* _TRY IT_
Check the three statements here against the text about ridiculousness in the church. For each one, answer yes if it agrees with the text or no if it does not, and quote the exact words that decide it.
1. The writer sleeps well when people leave the congregation.
2. Paul took Silas, while Barnabas took Mark.
3. The writer counts the gatekeeper as a brother in Christ.

Top of DOCUMENT TEXT

As much as I did not personally enjoy the gatekeeper, I have no doubt that the man was redeemed. Though terribly misguided, I count him my brother in Christ. Through the years I have watched many people become disgruntled and transfer their membership from our congregation to another one. Some of these are habitual by nature. Every decade or so the pattern repeats itself and they “feel led” to go somewhere else. This is nothing less than immaturity and you hope at some point they will grow up. Yet, one may wonder what becomes of a pastor’s heart during these episodes? Some estimate that it becomes sort of like the Grinch’s, it grows smaller and smaller. He cares not. I can speak from experience, this is not the case. Whenever someone leaves, for whatever reason, it hurts. My own experience has been that no one has ever left us that I did not grieve. I sleep very little during the ridiculous times.
The New Testament is honest in its recording of our ridiculousness. In the final paragraph of Acts 15 Paul and Barnabas became ridiculous. They disagreed over taking Mark. In the end they agreed to disagree. Paul took Silas and Barnabas took Mark. Yet there is, at times, something redemptive about our ridiculousness. Sometimes the ridiculous results in two missions instead of one. Without the ridiculous the final 13 chapters of Acts would be very different. We have no way of knowing how the story would have gone had Paul and Barnabas stayed together. Indeed their “sharp disagreement” was ridiculous. But in the end, the result is still something great. The story of how the gospel went global that began in Acts 1:8 continued, despite the ridiculous.

Bottom of DOCUMENT TEXT
Top of SOURCE MATERIAL

Crystal record: Pb8Sn2Se5Te5 (Cm)

The starting structure is that of Pb4SnSe5 (R-3m), with half of the Se replaced by Te in one ordered arrangement.

PBEsol: plane-wave DFT (VASP), gave the structure
MACE-MPA-0: machine-learned potential, relaxed for itself

Computing times, on virtual CPUs of a shared server
Method | k-points | One run
PBEsol (VASP) | 5×3×5 | 4.2 min on 12 CPUs
MACE-MPA-0 | n/a | under 1 s on 1 CPU
One run is the wall time to compute the 20-atom cell from scratch, at fixed geometry with those k-points, plus any analysis of its bands, orbitals and charges, which differs between methods.

Spin-orbit coupling is left out of the properties listed below, though the crystal holds Pb and Te.

Monoclinic, Cm (No. 8), with a = 36.180 Å, b = 4.415 Å, c = 7.630 Å, β = 93.9°
Se 2a (0.4518, 0, 0.152), 2a (0.3532, 0, 0.451), 2a (0.5431, 0, 0.850), 2a (0.2551, 0, 0.750), 2a (0.9528, 0, 0.650)
Sn 2a (0.9954, 0, 0.998), 2a (0.4961, 0, 0.502)
Te 2a (0.0459, 0, 0.347), 2a (0.7502, 0, 0.252), 2a (0.1527, 0, 0.048), 2a (0.6445, 0, 0.551), 2a (0.8548, 0, 0.952)
Pb 2a (0.9027, 0, 0.313), 2a (0.3019, 0, 0.101), 2a (0.1991, 0, 0.417), 2a (0.5966, 0, 0.182), 2a (0.4047, 0, 0.790), 2a (0.8032, 0, 0.599), 2a (0.7043, 0, 0.882), 2a (0.0918, 0, 0.716)

At 0 K, MACE-MPA-0 finds a vibration that is very soft or unstable.

Property | PBEsol | MACE-MPA-0
Band gap (eV) | 0.20 | n/a
Formation energy (eV/atom) | −0.423 | −0.461
Volume per atom (Å³) | 30.40 | 32.43

The PBEsol gap is so narrow that the bands may be crossed or inverted. The tight-binding model GFN1-xTB disagrees on the volume per atom, giving 26.96 Å³. mBJ in the program VASP has no result, as it failed a test of convergence.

Bottom of SOURCE MATERIAL

* _WRITTEN SOLUTION_
1. No: "I sleep very little during the ridiculous times."
2. Yes: "Paul took Silas and Barnabas took Mark."
3. Yes: "Though terribly misguided, I count him my brother in Christ."